• _What to produce_
According to the text on transformative leadership, which company did Herb Kelleher co-found and formerly lead as CEO?
[[ Text shown open ]]
Despite their best efforts, today’s leaders struggle to earn the trust of followers according to recent surveys and apparently do not know where to turn as they search for a leadership model that will work in today’s globally competitive work world. A new model of “transformative leadership,” an ethically-based integration of six other highly regarded leadership perspectives, offers valuable insights that may benefit modern leaders who seek to create organizations that can compete successfully in today’s incredibly challenging global climate.
Transformative leadership asks leaders to be highly ethical stewards who seek the welfare, growth, and wholeness of all stakeholders in the pursuit of optimizing long-term wealth creation. Combining key elements of charismatic, principle-centered, transformational, Level 5, covenantal, and servant leadership, this “transformative” model asks leaders to raise the bar of their personal accountability in honoring duties owed to others. Honoring these duties will enable leaders to create greater value and compete more effectively in today’s chaotic and challenging business environment.
Charismatic Leadership’s Commitment to Calling
Charismatic leaders are committed to a personal calling that drives their pursuit of a noble purpose. This noble vision is communicated to followers and inspires individuals to feel ownership in the pursuit of an ideal. The passion to achieve worthy goals resonates deep within others, motivating them to achieve results that may even exceed their highest expectations. Transformative leaders inspire others in the pursuit of a shared vision and empower others to excel in unprecedented ways.
Herb Kelleher, co-founder and former CEO of Southwest Airlines, is often cited as a charismatic leader who was both passionate about creating a new model to delivering airlines services and highly effective at motivating Southwest’s employees to work hard to achieve the company’s goals. Kelleher often surprised his employees by personally going the extra mile, even working a shift handling airline baggage on a holiday so that a regularly scheduled employee could have that day off.
- 1st Leadership Insight: Leaders need to examine what truly matters to them to discover their own calling.
That passion and purpose to meet the needs of others is when the leader’s inner voice or conscience declares to be how they ought to spend their lives. Transformative leadership urges leaders to discover their voice and to listen to it as they focus their lives. Finding their voice and discovering their purpose empowers individuals to utilize their best efforts to help their companies to excel.
[[ Text shown closed ]]
[[ Supplied entries open ]]
Relaxed structures from a DFT study of one H2 molecule in amorphous Al3O3N

They can include metastable forms, forms that only their symmetry keeps from distorting, and reference structures, such as a clean host or a free molecule. Many lattices were held, and may come from another functional. Learned potentials proposed many of the starting structures, and made any amorphous part.

A cell of the film with one added H2 (48 Al, 2 H, 16 N and 48 O atoms), relaxed in r2SCAN+rVV10:
114
Lattice="10.8523 -0.1464 0.0521 -0.1467 10.4098 0.0056 0.0527 0.005 10.5906" pbc="T T T"
Al 7.642 1.549 0.06
Al 4.652 2.71 0.103
N 0.256 4.336 0.192
O 4.041 1.079 0.333
Al 2.392 0.352 0.431
O 9.16 2.334 0.441
O 5.601 9.628 0.636
N 0.833 1.211 0.802
Al 1.984 4.575 0.814
N 4.804 6.609 0.863
Al 3.139 7.519 0.873
Al 10.179 -0.125 1.041
Al 0.6 7.214 1.108
N 9.832 6.17 1.42
O 7.696 8.094 1.372
N 2.937 9.348 1.637
O 5.094 3.433 1.655
O 7.118 1.712 1.772
N 2.032 6.261 1.833
N -0.061 8.862 1.8
Al 6.159 7.378 1.875
Al 4.902 5.168 2.06
Al 8.82 2.187 2.237
Al 10.22 4.46 2.214
Al 9.209 7.682 2.196
Al 4.693 9.889 2.214
O 2.151 3.593 2.273
O 9.218 0.365 2.447
Al 1.149 2.181 2.419
O 8.462 3.959 2.411
O 6.505 5.823 2.599
O 10.431 2.673 2.749
Al 5.885 2.322 2.857
Al 1.473 9.48 2.885
O 5.532 8.52 3.095
O 1.537 0.833 3.415
O 5.207 0.758 3.424
O 3.891 5.189 3.506
Al 7.488 4.776 3.601
Al 2.041 5.361 3.563
O 0.268 4.943 3.711
O 8.646 8.116 3.845
Al 8.681 9.886 3.908
N 6.194 3.535 4.247
O 7.678 0.586 4.626
O 8.818 5.386 4.637
N 1.57 9.125 4.675
Al 4.495 4.118 4.777
Al 5.652 8.014 4.789
Al 0.898 0.522 5.06
O 3.368 2.898 5.109
O 8.679 2.932 5.052
Al 10.101 4.067 5.094
O 6.73 6.697 5.095
O 9.908 10.264 5.087
Al 5.901 0.468 5.253
Al 8.609 6.993 5.303
O 4.025 7.86 5.323
N 1.942 6.025 5.44
O 0.119 2.266 5.479
Al 9.184 1.33 5.587
Al 1.063 7.688 5.713
Al 7.113 3.149 5.842
Al 3.067 9.311 5.796
O 6.185 9.247 5.918
O 4.158 0.397 5.955
O 4.776 5.183 6.142
O 10.173 7.552 6.129
Al 3.556 6.48 6.385
O 6.361 1.699 6.497
Al 3.075 2.011 6.553
O 1.744 0.719 6.692
Al 6.364 5.911 6.699
N 10.417 4.364 6.976
Al 1.418 5.002 6.95
O 8.133 6.724 7.084
N 7.249 4.34 7.194
N 2.17 8.432 7.213
O 9.139 1.467 7.317
Al 0.092 2.671 7.275
O 1.89 3.305 7.362
O 5.432 7.194 7.577
H 0.858 6.727 7.699
Al 6.452 8.774 7.711
Al 8.911 5.168 7.766
Al 9.445 7.954 7.782
O 8.197 9.259 7.756
O 4.189 2.529 7.952
N 2.863 5.763 8.038
Al 1.416 9.93 8.02
Al 5.659 1.531 8.088
H 0.305 6.613 8.236
O 10.592 9.328 8.362
Al 9.439 0.181 8.507
O 5.456 10.2 8.487
Al 3.66 4.21 8.553
Al 2.48 7.421 8.723
O 0.081 1.757 8.818
Al 6.838 4.023 8.962
O 9.77 6.567 8.957
O 5.357 4.995 9.166
O 6.714 7.935 9.443
O 2.541 10.224 9.363
O 8.406 4.604 9.507
Al 5.306 6.806 9.512
N 6.332 2.361 9.641
O 3.953 8.071 9.618
Al 4.363 9.844 9.853
N 8.713 -0.045 10.274
O 3.283 3.797 10.28
Al 9.758 5.396 10.338
O 1.628 7.509 10.253
Al 0.018 2.557 10.364
Al 7.292 9.096 10.591

A cell of the film with one added H2 (48 Al, 2 H, 16 N and 48 O atoms), relaxed in r2SCAN+rVV10:
114
Lattice="10.8523 -0.1464 0.0521 -0.1467 10.4098 0.0056 0.0527 0.005 10.5906" pbc="T T T"

Relaxed structures from a DFT study of Ru(acac)3 adsorbed on β-Si3N4(0001) with 6.0 NH2 and 6.0 NH per nm²

They can include metastable forms and reference structures, such as a clean host or a free molecule. Learned potentials proposed many of the starting structures, and made any amorphous part.

A slab (C15H66N69O6RuSi45, net moment 1 μB), relaxed in r2SCAN+rVV10 with the first 60 atoms held:
202
Lattice="13.1581 0 0 -6.5791 11.3953 0 0 0 33" pbc="T T F"
H 10.907 0.976 5
H 6.859 1.361 5
H 1.971 1.461 5
H 4.328 4.775 5
H 0.28 5.159 5
H 8.55 5.26 5
H -2.251 8.573 5
H 6.859 8.957 5
H 1.971 9.058 5
H 4.546 1.866 5.36
H -0.657 2.727 5.36
H 9.268 3.005 5.359
H -2.033 5.664 5.36
H 5.922 6.525 5.36
H 2.689 6.803 5.359
H 4.546 9.463 5.36
H -0.657 10.323 5.36
H -3.89 10.602 5.359
N 8.772 0 6.197
Si 10.487 0.212 6.197
Si 7.731 1.379 6.197
Si 1.52 2.207 6.197
N -0.203 2.392 6.197
N 4.609 2.426 6.197
N 8.752 2.779 6.197
N 2.193 3.798 6.197
Si 3.908 4.011 6.197
Si 1.152 5.177 6.197
Si 8.099 6.006 6.197
N -1.97 6.225 6.197
N 6.376 6.191 6.197
N 2.173 6.577 6.197
N -4.386 7.597 6.197
Si -2.672 7.809 6.197
Si 7.731 8.975 6.197
Si 1.52 9.804 6.197
N -0.203 9.989 6.197
N 4.609 10.023 6.197
N -4.406 10.375 6.197
N 4.386 0 7.649
N 10.985 1.02 7.649
N 1.97 1.372 7.649
N 6.782 1.406 7.649
Si 5.059 1.591 7.649
Si -1.152 2.42 7.649
Si 9.251 3.586 7.649
N -2.193 3.799 7.649
N 4.406 4.818 7.649
N 0.203 5.205 7.649
N 8.549 5.171 7.649
Si -1.52 5.389 7.649
Si 5.427 6.218 7.649
Si 2.672 7.384 7.649
N 4.386 7.597 7.649
N -2.173 8.617 7.649
N 1.97 8.969 7.649
N 6.782 9.003 7.649
Si 5.059 9.188 7.649
Si -1.152 10.017 7.649
Si -3.908 11.183 7.649
N 8.772 0.001 9.13
Si 10.493 0.201 9.103
Si 7.738 1.391 9.101
Si 1.505 2.207 9.102
N -0.219 2.391 9.096
N 4.616 2.412 9.095
N 8.76 2.792 9.094
N 2.193 3.797 9.13
Si 3.914 3.998 9.101
Si 1.16 5.189 9.102
Si 8.084 6.007 9.101
N -1.961 6.211 9.094
N 6.36 6.191 9.095
N 2.182 6.591 9.095
N -4.387 7.597 9.131
Si -2.665 7.797 9.103
Si 7.738 8.988 9.103
Si 1.506 9.805 9.102
N -0.22 9.988 9.095
N 4.619 10.011 9.096
N -4.399 10.39 9.096
N 10.992 1.001 10.559
N 1.947 1.375 10.559
N 6.795 1.421 10.555
Si 5.075 1.584 10.555
Si -1.164 2.408 10.557
Si 9.246 3.603 10.555
N -2.193 3.797 10.645
N 4.413 4.8 10.555
N 0.219 5.218 10.558
N 8.528 5.174 10.556
Si -1.501 5.383 10.553
Si 5.414 6.208 10.555
Si 2.669 7.404 10.555
N 4.387 7.6 10.647
N -2.17 8.596 10.56
N 1.952 8.976 10.556
N 6.797 9.021 10.56
Si 5.076 9.186 10.558
Si -1.167 10.003 10.555
Si -3.913 11.198 10.559
N -2.195 11.394 10.647
N -0.161 2.428 11.942
N 4.56 2.447 11.936
N 8.756 2.726 11.937
N -2.018 6.241 11.933
N 6.417 6.221 11.937
N 2.182 6.527 11.934
N -0.163 10.019 11.933
N 4.56 10.047 11.943
N -4.398 10.319 11.945
Si 10.473 0.226 12.02
Si 7.726 1.364 12.017
Si 1.534 2.215 12.018
Si 3.898 4.021 12.015
Si 1.15 5.169 12.021
Si 8.111 6.008 12.016
Si -2.677 7.814 12.024
Si 7.728 8.957 12.022
Si 1.53 9.806 12.019
N 8.77 0 12.178
N 2.194 3.8 12.179
N -4.385 7.593 12.182
H 4.147 1.816 12.621
H 9.509 2.683 12.623
H -0.498 3.109 12.621
H -2.417 5.606 12.621
H 2.919 6.505 12.636
H 6.077 6.894 12.623
H 4.133 9.416 12.62
H -3.638 10.268 12.623
H -0.51 10.679 12.626
N 10.916 1.125 13.433
N 6.731 1.302 13.429
N 2.085 1.378 13.431
N 4.347 4.904 13.433
N 0.169 5.12 13.442
N 8.653 5.174 13.43
N -2.225 8.684 13.447
N 6.728 8.89 13.434
N 2.064 8.983 13.44
H 1.759 0.428 13.544
H 11.899 1.322 13.556
H 6.072 2.055 13.571
H 8.337 4.222 13.557
H 5.33 5.097 13.564
H -0.452 5.906 13.582
H 1.711 8.046 13.583
H -1.235 8.849 13.576
H 6.062 9.639 13.565
H 10.5 0.772 14.285
H 7.228 1.076 14.28
H 1.982 1.909 14.285
H 3.926 4.538 14.276
H 0.712 4.967 14.284
H 8.562 5.71 14.282
H -2.607 8.275 14.293
H 7.236 8.691 14.286
H 1.897 9.521 14.284
H 3.909 8.002 14.764
H -1.432 11.17 14.753
H -2.32 5.166 14.858
H -3.127 11.07 15.265
H -1.674 3.632 15.46
H 3.92 6.47 15.6
C -2.095 11.095 15.611
C -2.029 4.621 15.751
C 4.017 7.546 15.751
H 4.608 0.602 16.221
H 5.003 7.773 16.151
O -0.93 6.634 16.286
O 1.733 7.705 16.265
H 10.238 4.485 16.373
O -0.585 9.446 16.357
C -1.002 5.381 16.536
C -1.768 9.897 16.451
C 2.919 8.024 16.647
C -2.759 9.404 17.326
H -3.735 9.866 17.255
Ru 0.123 7.891 17.442
H -0.395 3.616 17.525
C -0.243 4.687 17.489
C 3.231 8.782 17.776
H 4.279 8.99 17.945
C 0.647 5.222 18.426
C -2.565 8.496 18.36
O 0.908 6.461 18.591
O -1.462 7.909 18.649
O 1.058 9.216 18.632
C 2.317 9.364 18.669
H -4.616 8.677 19.022
H 1.123 3.262 19.208
H 2.452 4.442 19.244
H -3.866 7.082 19.273
C -3.696 8.161 19.288
C 1.375 4.307 19.369
H 2.395 11.27 19.612
C 2.814 10.272 19.756
H 3.9 10.339 19.774
H -3.415 8.424 20.31
H 1.137 4.585 20.397
H 2.454 9.91 20.721

A slab (C15H66N69O6RuSi45, net moment 1 μB), relaxed in r2SCAN+rVV10 with the first 60 atoms held:
202
Lattice="13.1581 0 0 -6.5791 11.3953 0 0 0 33" pbc="T T F"
H 10.907 0.976 5
H 6.859 1.361 5
H 1.971 1.461 5
H 4.328 4.775 5
H 0.28 5.159 5
H 8.55 5.26 5
H -2.251 8.573 5
H 6.859 8.957 5
H 1.971 9.058 5
H 4.546 1.866 5.36
H -0.657 2.727 5.36
H 9.268 3.005 5.359
H -2.033 5.664 5.36
H 5.922 6.525 5.36
H 2.689 6.803 5.359
H 4.546 9.463 5.36
H -0.657 10.323 5.36
H -3.89 10.602 5.359
N 8.772 0 6.197
Si 10.487 0.212 6.197
Si 7.731 1.379 6.197
Si 1.52 2.207 6.197
N -0.203 2.392 6.197
N 4.609 2.426 6.197
N 8.752 2.779 6.197
N 2.193 3.798 6.197
Si 3.908 4.011 6.197
Si 1.152 5.177 6.197
Si 8.099 6.006 6.197
N -1.97 6.225 6.197
N 6.376 6.191 6.197
N 2.173 6.577 6.197
N -4.386 7.597 6.197
Si -2.672 7.809 6.197
Si 7.731 8.975 6.197
Si 1.52 9.804 6.197
N -0.203 9.989 6.197
N 4.609 10.023 6.197
N -4.406 10.375 6.197
N 4.386 0 7.649
N 10.985 1.02 7.649
N 1.97 1.372 7.649
N 6.782 1.406 7.649
Si 5.059 1.591 7.649
Si -1.152 2.42 7.649
Si 9.251 3.586 7.649
N -2.193 3.799 7.649
N 4.406 4.818 7.649
N 0.203 5.205 7.649
N 8.549 5.171 7.649
Si -1.52 5.389 7.649
Si 5.427 6.218 7.649
Si 2.672 7.384 7.649
N 4.386 7.597 7.649
N -2.173 8.617 7.649
N 1.97 8.969 7.649
N 6.782 9.003 7.649
Si 5.059 9.188 7.649
Si -1.152 10.017 7.649
Si -3.908 11.183 7.649
Si 10.491 0.202 9.102
Si 7.74 1.386 9.099
Si 1.507 2.209 9.1
N -0.217 2.391 9.098
N 4.61 2.411 9.102
N 8.758 2.792 9.094
N 2.192 3.799 9.128
Si 3.911 4.003 9.104
Si 1.162 5.193 9.098
Si 8.084 6.004 9.102
N -1.962 6.211 9.094
N 6.358 6.185 9.097
N 2.186 6.592 9.097
N 8.772 7.594 9.125
Si -2.667 7.795 9.099
Si 7.737 8.983 9.1
Si 1.509 9.803 9.107
N -0.218 9.986 9.094
N 4.618 10.012 9.098
N -4.402 10.389 9.094
N 2.193 11.394 9.12
N 10.979 1.013 10.549
N 0.219 5.222 10.548
N 6.797 9.006 10.549
N 1.956 1.378 10.562
N 6.795 1.405 10.552
Si 5.077 1.577 10.553
Si -1.165 2.405 10.559
Si 9.248 3.599 10.556
N 4.395 4.808 10.56
N 8.532 5.172 10.555
Si -1.502 5.385 10.553
Si 5.414 6.206 10.559
Si 2.673 7.408 10.56
N -2.177 8.599 10.552
N 1.953 8.975 10.562
Si 5.079 9.19 10.561
Si -1.16 9.996 10.553
Si -3.912 11.191 10.554
N -2.19 3.799 10.652
N 4.392 7.601 10.655
N -2.194 11.386 10.651
N 4.576 2.456 11.932
N 8.743 2.734 11.941
N 6.416 6.199 11.947
N -2.019 6.253 11.931
N 2.188 6.524 11.941
N -0.155 9.993 11.932
N 4.597 10.083 11.932
N -4.407 10.312 11.941
Si 10.48 0.244 12.025
Si 7.737 1.355 12.005
Si 1.527 2.239 12.003
N -0.16 2.414 11.951
Si 3.907 4.024 12.03
Si 1.147 5.17 12.008
Si 8.115 6.001 12.017
Si -2.688 7.82 12.012
Si 7.71 8.948 12.02
Si 1.543 9.802 12.045
N 2.196 11.391 12.146
N 2.198 3.802 12.175
N 8.767 7.59 12.172
H 9.508 2.647 12.615
H -0.51 3.077 12.643
H -2.429 5.62 12.617
H 2.945 6.465 12.621
H 6.081 6.889 12.62
H -3.638 10.222 12.607
H 4.451 9.492 12.742
H -0.55 10.573 12.666
H 4.79 1.955 12.785
H 1.569 0.35 13.295
N 10.86 1.178 13.42
N 6.761 1.328 13.449
N 0.122 5.113 13.387
N 8.69 5.177 13.429
N -2.249 8.716 13.43
N 6.716 8.849 13.419
H 2.959 1.136 13.459
N 1.949 1.289 13.463
N 4.34 4.868 13.471
H -0.52 5.886 13.496
N 1.934 9.048 13.533
H 11.839 1.368 13.587
H 8.403 4.216 13.552
H 5.313 5.103 13.602
H 1.859 8.044 13.599
H -1.263 8.847 13.61
H 6.172 9.646 13.728
H 6.464 2.229 13.803
H 2.698 9.416 14.089
H 7.221 0.816 14.191
H 7.195 8.465 14.223
H 10.515 0.706 14.25
H 3.926 4.459 14.302
H 0.604 4.921 14.252
H 8.599 5.708 14.285
H -2.732 8.408 14.263
H 10.815 3.921 14.911
O 4.55 10.18 15.165
O -0.233 2.332 15.403
O -5.846 11.154 15.498
Ru 1.61 1.58 15.55
O 3.512 0.967 15.687
O 2.366 3.426 15.69
H 2.891 6.051 15.731
C -2.038 3.717 15.943
C -0.571 3.426 15.958
H -0.806 11.316 15.966
H 6.165 1.616 16.212
C 4.894 9.525 16.159
H -3.735 9.785 16.195
H 10.568 2.835 16.27
C 1.711 4.367 16.274
H 2.979 8.563 16.308
C -5.823 10.174 16.333
C 0.333 4.37 16.484
C 5.642 0.76 16.648
H -2.291 4.575 16.564
C 2.534 5.561 16.642
C 6.234 9.393 16.647
C 4.184 1.09 16.773
H -0.093 5.254 16.938
C 3.82 8.806 16.956
C -4.501 9.839 16.973
H 3.417 5.24 17.198
H 1.97 6.283 17.228
H 4.194 7.906 17.446
H 6.4 8.63 17.398
O 1.356 1.705 17.541
H -4.543 8.897 17.518
H 6.096 0.537 17.612
H 3.457 9.483 17.735
H -4.192 10.628 17.662
C 3.68 1.489 18.015
C 2.34 1.742 18.348
H 4.397 1.54 18.824
C 1.968 2.054 19.769
H 1.527 3.053 19.809
H 1.198 1.355 20.103
H 2.82 2.008 20.443

A slab (C15H66N69O6RuSi45, net moment 1 μB), relaxed in r2SCAN+rVV10 with the first 60 atoms held:
202
Lattice="13.1581 0 0 -6.5791 11.3953 0 0 0 33" pbc="T T F"
H 10.907 0.976 5
H 6.859 1.361 5
H 1.971 1.461 5
H 4.328 4.775 5
H 0.28 5.159 5
H 8.55 5.26 5
H -2.251 8.573 5
H 6.859 8.957 5
H 1.971 9.058 5
H 4.546 1.866 5.36
H -0.657 2.727 5.36
H 9.268 3.005 5.359
H -2.033 5.664 5.36
H 5.922 6.525 5.36
H 2.689 6.803 5.359
H 4.546 9.463 5.36
H -0.657 10.323 5.36
H -3.89 10.602 5.359
N 8.772 0 6.197
Si 10.487 0.212 6.197
Si 7.731 1.379 6.197
Si 1.52 2.207 6.197
N -0.203 2.392 6.197
N 4.609 2.426 6.197
N 8.752 2.779 6.197
N 2.193 3.798 6.197
Si 3.908 4.011 6.197
Si 1.152 5.177 6.197
Si 8.099 6.006 6.197
N -1.97 6.225 6.197
N 6.376 6.191 6.197
N 2.173 6.577 6.197
N -4.386 7.597 6.197
Si -2.672 7.809 6.197
Si 7.731 8.975 6.197
Si 1.52 9.804 6.197
N -0.203 9.989 6.197
N 4.609 10.023 6.197
N -4.406 10.375 6.197
N 4.386 0 7.649
N 10.985 1.02 7.649
N 1.97 1.372 7.649
N 6.782 1.406 7.649
Si 5.059 1.591 7.649
Si -1.152 2.42 7.649
Si 9.251 3.586 7.649
N -2.193 3.799 7.649
N 4.406 4.818 7.649
N 0.203 5.205 7.649
N 8.549 5.171 7.649
Si -1.52 5.389 7.649
Si 5.427 6.218 7.649
Si 2.672 7.384 7.649
N 4.386 7.597 7.649
N -2.173 8.617 7.649
N 1.97 8.969 7.649
N 6.782 9.003 7.649
Si 5.059 9.188 7.649
Si -1.152 10.017 7.649
Si -3.908 11.183 7.649
N 8.772 0 9.131
Si 10.493 0.201 9.102
Si 7.738 1.39 9.102
Si 1.505 2.208 9.102
N -0.219 2.391 9.094
N 4.617 2.412 9.094
N 8.76 2.792 9.094
N 2.192 3.798 9.129
Si 3.913 3.998 9.102
Si 1.159 5.189 9.103
Si 8.085 6.008 9.101
N -1.961 6.212 9.095
N 6.36 6.192 9.095
N 2.181 6.592 9.096
N -4.386 7.598 9.132
Si -2.664 7.797 9.102
Si 7.738 8.988 9.102
Si 1.506 9.805 9.102
N -0.219 9.988 9.095
N 4.618 10.01 9.096
N -4.399 10.389 9.096
N 10.99 1.002 10.557
N 1.949 1.376 10.556
N 6.796 1.421 10.558
Si 5.076 1.586 10.556
Si -1.164 2.408 10.555
Si 9.248 3.604 10.553
N -2.192 3.799 10.643
N 4.411 4.801 10.553
N 0.217 5.222 10.558
N 8.533 5.176 10.554
Si -1.502 5.384 10.556
Si 5.414 6.206 10.555
Si 2.667 7.401 10.559
N -2.166 8.596 10.559
N 1.951 8.974 10.559
N 6.795 9.018 10.558
Si 5.074 9.185 10.558
Si -1.164 10.005 10.556
Si -3.912 11.201 10.557
N -2.193 11.394 10.649
N 4.386 7.598 10.651
N -0.161 2.424 11.936
N 4.56 2.449 11.933
N 8.758 2.73 11.935
N -2.019 6.243 11.939
N 6.423 6.22 11.933
N 2.178 6.525 11.943
N -0.159 10.023 11.941
N 4.562 10.05 11.941
N -4.399 10.32 11.939
Si 10.476 0.23 12.022
Si 7.725 1.373 12.022
Si 1.534 2.214 12.018
Si 3.899 4.022 12.017
Si 1.146 5.162 12.022
Si 8.116 6.005 12.017
Si -2.68 7.816 12.019
Si 7.728 8.959 12.016
Si 1.537 9.812 12.019
N 8.771 0.005 12.185
N 2.194 3.8 12.174
N -4.385 7.595 12.186
H 4.152 1.823 12.626
H 9.51 2.693 12.622
H -0.5 3.099 12.621
H -2.43 5.611 12.625
H 2.941 6.467 12.618
H 6.071 6.87 12.634
H 4.139 9.419 12.621
H -3.642 10.276 12.62
H -0.494 10.709 12.616
N 10.917 1.13 13.43
N 6.732 1.322 13.435
N 2.082 1.383 13.427
N 4.348 4.909 13.423
N 0.153 5.09 13.435
N 8.664 5.171 13.431
N -2.231 8.709 13.431
N 6.732 8.91 13.436
N 2.094 8.977 13.427
H 8.326 4.225 13.547
H 1.782 8.023 13.544
H -1.248 8.918 13.543
H 6.081 9.677 13.547
H 1.762 0.434 13.558
H 11.895 1.339 13.568
H 6.088 2.086 13.588
H 5.337 5.068 13.562
H -0.512 5.838 13.576
H 10.475 0.821 14.284
H 7.227 1.106 14.291
H 2.03 1.914 14.287
H 3.925 4.571 14.279
H 0.66 4.881 14.284
H 8.511 5.706 14.276
H -2.626 8.342 14.286
H 7.263 8.759 14.284
H 2.011 9.503 14.285
H 4.735 0.311 14.508
H 4.87 7.671 14.761
H -3.175 10.779 15.238
H 3.295 7.067 15.332
C 4.259 0.023 15.445
C 4.315 7.302 15.626
H -1.584 10.841 16.017
H 6.888 6.987 16.102
O 4.731 2.182 16.244
C 4.966 6.093 16.226
C 3.891 1.229 16.25
H 9.069 4.405 16.288
C 6.362 6.097 16.424
H 4.293 8.101 16.374
O 4.197 5.121 16.5
H 8.976 6.145 16.633
H 2.011 0.389 16.777
C 2.664 1.235 16.945
C 7.132 5.047 16.912
C 8.629 5.161 16.943
O 6.688 3.924 17.35
Ru 4.749 3.595 17.696
C 2.18 2.246 17.768
H 0.203 3.016 17.91
H 0.281 1.246 18.027
H 8.983 4.954 17.954
O 2.825 3.293 18.135
C 0.778 2.174 18.3
O 5.263 2.077 18.883
O 4.801 4.979 19.129
H 0.796 2.277 19.387
C 5.509 2.232 20.126
C 5.108 4.702 20.338
H 6.793 0.555 20.377
H 5.103 0.228 20.718
C 5.895 0.969 20.84
C 5.447 3.438 20.836
H 5.766 6.65 20.892
C 5.083 5.884 21.264
H 4.083 6.321 21.263
H 6.079 1.131 21.899
H 5.684 3.386 21.889
H 5.359 5.618 22.282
[[ Supplied entries closed ]]
• _Solved exercise_
Southwest Airlines.